Part of his story is that he was neglected to the point of abuse--WE were the ones who had to teach him just about every skill beyond what an 18 month old has (mind you, he was nearly 4!), potty train him, fix rotting teeth, etc--and although they love him, his birthparents were selfish and valued their time playing video games and smoking pot more than time spent with him.

N'iel, and possibly all older adopted children, only have memories of his birthparents through rose-colored glasses. We feel like if he grows up with just blissful memories of his previous life he'll wonder what in the world happened. We owe him the truth: His birth parents love him. They made a good choice to relinquish rights instead of put him through foster care--that shows their love!--but, they were very, very selfish people who couldn't handle the demands of raising a child. They were neglectful and didn't properly care for him. They did a lot of drugs and weren't thinking right most of the time. So they chose us and we adopted him so that he could have a brother and a sister to play with and so that we could love him to itty bitty little pieces and teach him everything he needs to know as he grows up.

How would YOU talk to an older child about past neglect/abuse? It has to be talked about, but I really don't want to vilify his birthparents, because I know he loves them, and I totally support that love. Maybe there's no easy way to walk around the topic of "sometimes people you love very much do bad things and it's not your fault."

SmallAdventures said...

It always breaks my heart to hear about neglect and abuse. I am so sorry for the terrible things you little one had to endure. What a blessing you are in his life!

I agree that the story has to be different when we are talking older child adoption or when children were abused. The truth has to be told....it is so important for the kdis to hear their whole story. I know in all of the classes I have taken as a foster parent they talk about how children need to know their whole story...even the yucky stuff by age 8. Other instructors have said age 12. We have made sure by age 8 our kids know the whole story. We don't have abuse in their history but we do have birth father issues in one adoption and other things.

I think it is a balancing act with how your present their adotpion story to them.
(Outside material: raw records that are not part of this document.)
crystal & system & functional & remark & vacuum level step across the film (positive-polarization side minus negative-polarization side) [eV] \\
\hline
freestanding (011)-oriented HfO$_{2}$ thin film 8 cation layers thick, cut from the ferroelectric orthorhombic Pca2_1 phase & c as the polar axis, uptake of 1 HF per surface in a 37 Å² cell & LDA on r2SCAN+rVV10 geometries & not checked against measurements; it may have no barrier to the lower form; sensitive to the arrangement of H; only metastable & -2.06 \\
freestanding (001)-oriented Hf$_{0.5}$Zr$_{0.5}$O$_{2}$ thin film 6 cation layers thick, cut from the ferroelectric orthorhombic Pca2_1 phase & polar axis: c, ordering: alternate Hf/Zr planes, positive-face adsorbate: Cl⁻, negative-face adsorbate: H⁺, coverage: 1 of each per 26 Å² cell & r2SCAN on r2SCAN+rVV10 geometries & not checked against measurements; sensitive to the arrangement of H & 0.42 \\
freestanding (001)-oriented ZrO$_{2}$ thin film 6 cation layers thick, cut from the ferroelectric orthorhombic Pca2_1 phase & polar axis along c, under +1.5% biaxial strain, 1 OH⁻ adsorbed on the positive surface and 1 H⁺ on the negative surface per 27 Å² cell & HSE06 on r2SCAN+rVV10 geometries & not checked against measurements; sensitive to the arrangement of H & 0.26 \\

LaSBr (space group Pmmn), lattice fixed to that of DySBr | HSE06+D3(BJ) | calculated band gap E_g 3.21 eV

Within r²SCAN, H interstitial in amorphous InGaZnO4 (cooling rate 270 K/ps) (charge state 0, H bonded to Zn (1.79 Å) and In (2.06 Å), closest O 2.43 Å away from H) (remark: a learned potential made the glass) is found to have a Bader charge of H of -0.21 e.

We ran r2SCAN on Sn1 Ta8 (I4/mmm, no. 139) and found that its volume is 18.4 Å³/atom.
We ran r2SCAN+D3(BJ) on thiourea (CH4N2S) (Pnma, no. 62) (at 1.5 GPa) and found that its volume is 9.5 Å³/atom. In experiments on CH4N2S (Pnma) at ambient pressure, the volume is 11.27 Å³/atom (diffraction).
When Nb1 W1 (P4/mmm, no. 123) is calculated with vdW-DF3-opt2, the volume is 16.7 Å³/atom.
We ran MACE-MPA-0 (machine-learned potential) on Co3 Mn1 Pd2 (C2/m, no. 12) and found that its volume is 13.0 Å³/atom.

| Crystal | Space group | Method | Result |
|---|---|---|---|
| Ti4Sb | Imma | r²SCAN | elastic constant C44 19.0 GPa; elastic constant C55 65.1 GPa; elastic constant C66 44.8 GPa |
| CaSnAs | P4/nmm, No. 129 | r2SCAN+rVV10 | elastic constant C11 83.9 GPa; elastic constant C12 53.5 GPa; elastic constant C13 14.8 GPa; elastic constant C33 107 GPa; elastic constant C44 22.7 GPa; elastic constant C66 49.8 GPa |
| BaTmFe₄O₇ | P2₁, No. 4 | r2SCAN+U | elastic constant C46 -2.7 GPa |
| LaCuNb₂O₇Cl | P4/mmm, No. 123 | r²SCAN | elastic constant C11 270 GPa; elastic constant C12 43.1 GPa; elastic constant C13 130 GPa; elastic constant C33 308 GPa; elastic constant C44 33.7 GPa; elastic constant C66 52.2 GPa |
| Mg₂Pt₃Si | R-3m, No. 166 | r²SCAN | elastic constant C11 294 GPa; elastic constant C12 103 GPa; elastic constant C13 96.9 GPa; elastic constant C33 317 GPa; elastic constant C44 47.9 GPa; elastic constant C14 10.2 GPa |
| Tl₃BO₃ | P6₃/m, No. 176 | r²SCAN | elastic constant C11 49.6 GPa; elastic constant C12 10.0 GPa; elastic constant C13 19.9 GPa; elastic constant C33 33.8 GPa; elastic constant C44 10.2 GPa |
| La₂Ag₃Au₂ | C2/m, No. 12 | r²SCAN | elastic constant C44 25.2 GPa; elastic constant C55 20.4 GPa; elastic constant C66 34.3 GPa; elastic constant C15 -3.8 GPa; elastic constant C25 -7.4 GPa; elastic constant C35 4.1 GPa |
| Ca₂Ni₃GaGe₄ | P-4m2, No. 115 | r²SCAN | elastic constant C11 163 GPa; elastic constant C12 46.5 GPa; elastic constant C13 78.4 GPa; elastic constant C33 160 GPa; elastic constant C44 39.3 GPa; elastic constant C66 31.2 GPa |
DFT results

HgZn3Te4 (space group I-42m) by DFT (r2SCAN) => volume 30.1 Å³/atom
ordered LuGa₀.₅Al₀.₅O₃ (space group P2₁/c, no. 14) by hybrid DFT (HSE06) => volume 10.3 Å³/atom
MgTi4C2N3 (space group Immm) by DFT (r2SCAN) => volume 9.8 Å³/atom
Al2GeSiS6 (space group Cc) by r²SCAN+rVV10 => volume 23.2 Å³/atom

Calculated properties

- Li6In5Sn [P3m1, No. 156]: SevenNet-0 (machine-learned potential) formation energy -0.28 eV per atom
- IrCu [Cmmm, No. 65]: DFT (LDA) (remark: doubtful: it includes the strain energy of another functional's geometry) formation energy 0.26 eV per atom
- PbVCSn [P3m1, No. 156]: PET-MAD-S 1.6 (machine-learned potential) (remark: doubtful: it includes the strain energy of another functional's geometry) formation energy 0.33 eV per atom
- TiSnS2Se2 [Pm, No. 6]: MACE-MPA-0 (machine-learned potential) (remark: doubtful: it includes the strain energy of another functional's geometry) formation energy -0.72 eV per atom
- Na5Cd2As3 [I4/mmm]: MS2 (remark: doubtful: it includes the strain energy of another functional's geometry) formation energy -0.35 eV per atom
- InGa3Al2P2As4 [P1], P1 order with 36% unlike pairs: DFT-PBE (remark: doubtful: it includes the strain energy of another functional's geometry) formation energy -0.40 eV per atom
- Ni4GeSi3 [Pm, No. 6]: SevenNet-0 (machine-learned potential) formation energy -0.45 eV per atom
- Ag3Cu2AuSn2 [R3m]: DFT-PBE (remark: doubtful: it includes the strain energy of another functional's geometry) formation energy 0.08 eV per atom
- Ge2CO6 [C222, No. 21]: DFT (LDA) formation energy -1.51 eV per atom
- AgYNF [P3m1, No. 156]: PBE+D3(BJ) formation energy -0.98 eV per atom
- SnGeBi2Sb2Te8 [P2]: MACE-MPA-0 (machine-learned potential) formation energy -0.13 eV per atom
- TiNbAlC [P-3m1, No. 164]: DFT-PBEsol formation energy -0.68 eV per atom
- CoNi3SiV3 [Pm, No. 6]: MACE-MPA-0 (machine-learned potential) formation energy -0.26 eV per atom
- Sc3GaGe [Pm-3m, No. 221]: PET-OMAD-S (machine-learned potential) formation energy -0.21 eV per atom
- Ga5P2As3 [Imm2, No. 44]: DFT-PBEsol formation energy -0.35 eV per atom
- W2Ge [Ibam]: PET-OMat-S (machine-learned potential) formation energy 0.34 eV per atom
- NiAg2 [I4/mmm, No. 139]: MACE-MPA-0 (machine-learned potential) formation energy 0.20 eV per atom
- Mg3ZnO4 [Pm-3m]: DFT-PBEsol formation energy -2.47 eV per atom
- Nb2CIn MAX phase: DFT-r2SCAN formation energy -0.56 eV per atom
- Ga2PAs [R3m, No. 160], 38% unlike-species pairs, R3m ordering: DFT-PBE formation energy -0.35 eV per atom
- Hf3Ti5N8 [P-4m2, No. 115]: DFT-PBE formation energy -1.73 eV per atom
- ZnS [P3m1]: MACE-MPA-0+D3(BJ) (machine-learned potential) formation energy -0.87 eV per atom; vs measured: ZnS (F-43m): formation enthalpy = -206.1 kJ/mol
- CdMnTe2 [I-42d, No. 122]: MACE-MPA-0 (machine-learned potential) (remark: not the ground state) formation energy -0.32 eV per atom
- Mg3ZnSi4P8 [P1]: MACE-MPA-0+D3(BJ) (machine-learned potential) formation energy -0.39 eV per atom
[HSE06] oxygen-vacancy–nitrogen complex near the interface of an amorphous Al₂O₃ film on amorphous InGaZnO₄, 2.4 Å into the amorphous InGaZnO4 from interface 1 (remark: one site in one model; this method missed its lab check): isotropic N-14 hyperfine coupling of the atom with the most spin (charge state +2) = 39.2 MHz
[HSE06] oxygen-vacancy–nitrogen complex near the interface of an amorphous Al₂O₃ film on amorphous InGa₃Zn₂O₈, 5.2 Å into the amorphous Al2O3 from interface 1 (remark: one site in one model; this method missed its lab check): isotropic N-14 hyperfine coupling of the atom with the most spin (charge state 0) = 25.6 MHz
[HSE06] model 2 of the a-SiO₂/a-InGaZnO₄ interface with a nearby O vacancy and added N, 1.3 Å into the amorphous InGaZnO4 from interface 2 (remark: one site in one model; this method missed its lab check): isotropic N-14 hyperfine coupling of the atom with the most spin (charge state +3) = 29.9 MHz
[HSE06] an O vacancy with added N near the interface of amorphous HfO2 on amorphous In2O3, 2.4 Å into the amorphous In2O3 from interface 1 (remark: one site in one model; this method missed its lab check): isotropic N-14 hyperfine coupling of the atom with the most spin (charge state +3) = 17.6 MHz
[HSE06] Ga vacancy near the interface of Al2O3 on GaN(0001), 3.4 Å into the GaN from interface 1, the Ga face, (0001), of GaN against Al2O3, at a site bonded to 4 N (remark: one site in one model; this method missed its lab check): isotropic N-14 hyperfine coupling of the atom with the most spin (charge state -2) = 38.2 MHz
[HSE06] C dangling bond (backed by three C, a C on a Si site of the top layer) with N in place of the C near the interface of SiO2 on the polar faces of 4H-SiC (model 4), 1.1 Å into the 4H-SiC from interface 1, the Si face, (0001), of 4H-SiC against SiO2 (remark: one site in one model; this method missed its lab check): isotropic N-14 hyperfine coupling of the atom with the most spin (charge state -1) = 56.2 MHz
[HSE06] N_O-H complex near the a-HfO₂/a-InGaZn₄O₇ interface, 6.7 Å into the amorphous InGaZn4O7 from interface 1 (remark: one site in one model; the passivant doesn't stay bonded at the defect; its depth differs with its charge; this method missed its lab check): isotropic N-14 hyperfine coupling of the atom with the most spin (charge state +3) = 32.3 MHz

Computed values

We ran r2SCAN on an O atom (bonded to 2 In and 3 Zn; to 2 In and 2 Zn without the defect; 3.80 Å from the defect) at an O vacancy (charge +2; the missing O was bonded to 1 In, 1 Ga and 2 Zn; nearest metals In at 2.3 Å, Zn at 2.4 Å, Zn at 2.5 Å, Ga at 2.8 Å and Zn at 3.4 Å) in reduced-density amorphous InGaZnO4 (ρ = 5.24 g cm⁻³) (remark: not checked against measurements; a learned potential made the glass; without the cell's charged background, about 0.2 eV higher per unit of positive charge; with the core hole its sign may differ) and found that its initial-state oxygen 1s core-electron binding energy minus its mean value in the film without defects is 0.25 eV and its ΔEB(O 1s, initial state) with respect to the same site in the defect-free cell is 0.14 eV.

Crystal; Space group; Method; Bare Drude plasma energy [eV]; Minimum Drude plasma frequency over polarization directions [eV]; Lowest plasmon energy [eV]; Solar absorptivity of the opaque material [%]; Visible light transmittance of a 10 nm film [%]; Hyperbolic bandwidth [eV]
PdPtSe4; C2/m; r2SCAN+rVV10; 3.04; 2.78; 21.29; 42; 18; 0.00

You want them to know reality but you also don't want them to think they are bad because they came from people who made bad choices. I have never had to explain abuse to my children so I am not sure how I would do it for sure. I think I would tell them the whole of it but also try to point out the good in the Birth Parents and help them see that bad choices, addiction etc got in the way of their love.

I would love to hear what others with experience in this topic have to say.

Thank you for bringing this topic up!:) You are a wonderful Mom!!!!

Lisa said...

My children were both adopted as infants, but they still have very different stories. Brenda, I think Dallin's story would be more similar to the way you explain it to your children. But with both children, I do try to explain it in part how I think their birth parents would explain it. I try to balance our perspective with theirs. So in that sense, I do tell my kids that their birthparents weren't ready/able to be a mom or a dad at that point in their lives, that they found out they were going to have a baby and had to make some choices on what to do that would be best for that baby.

Of course from our point of view, these kids were meant to be in our family all along and God sent them to us through their birthparents. But I'm not sure their birthparents would see it that way. Dallin's bmom maybe would, but not Sariah's. I want to be careful to tell the story incorporating both points of view. When telling Dallin's story, I focus alot on how his birthmom prayed and sought help from God, and how she obeyed the promptings of the Spirit telling her he was to be in our family. With Sariah's, I focus on how she wasn't able to take care of a baby at that time and how I believe God led her to the adoption agency, which helped her choose a family for her baby.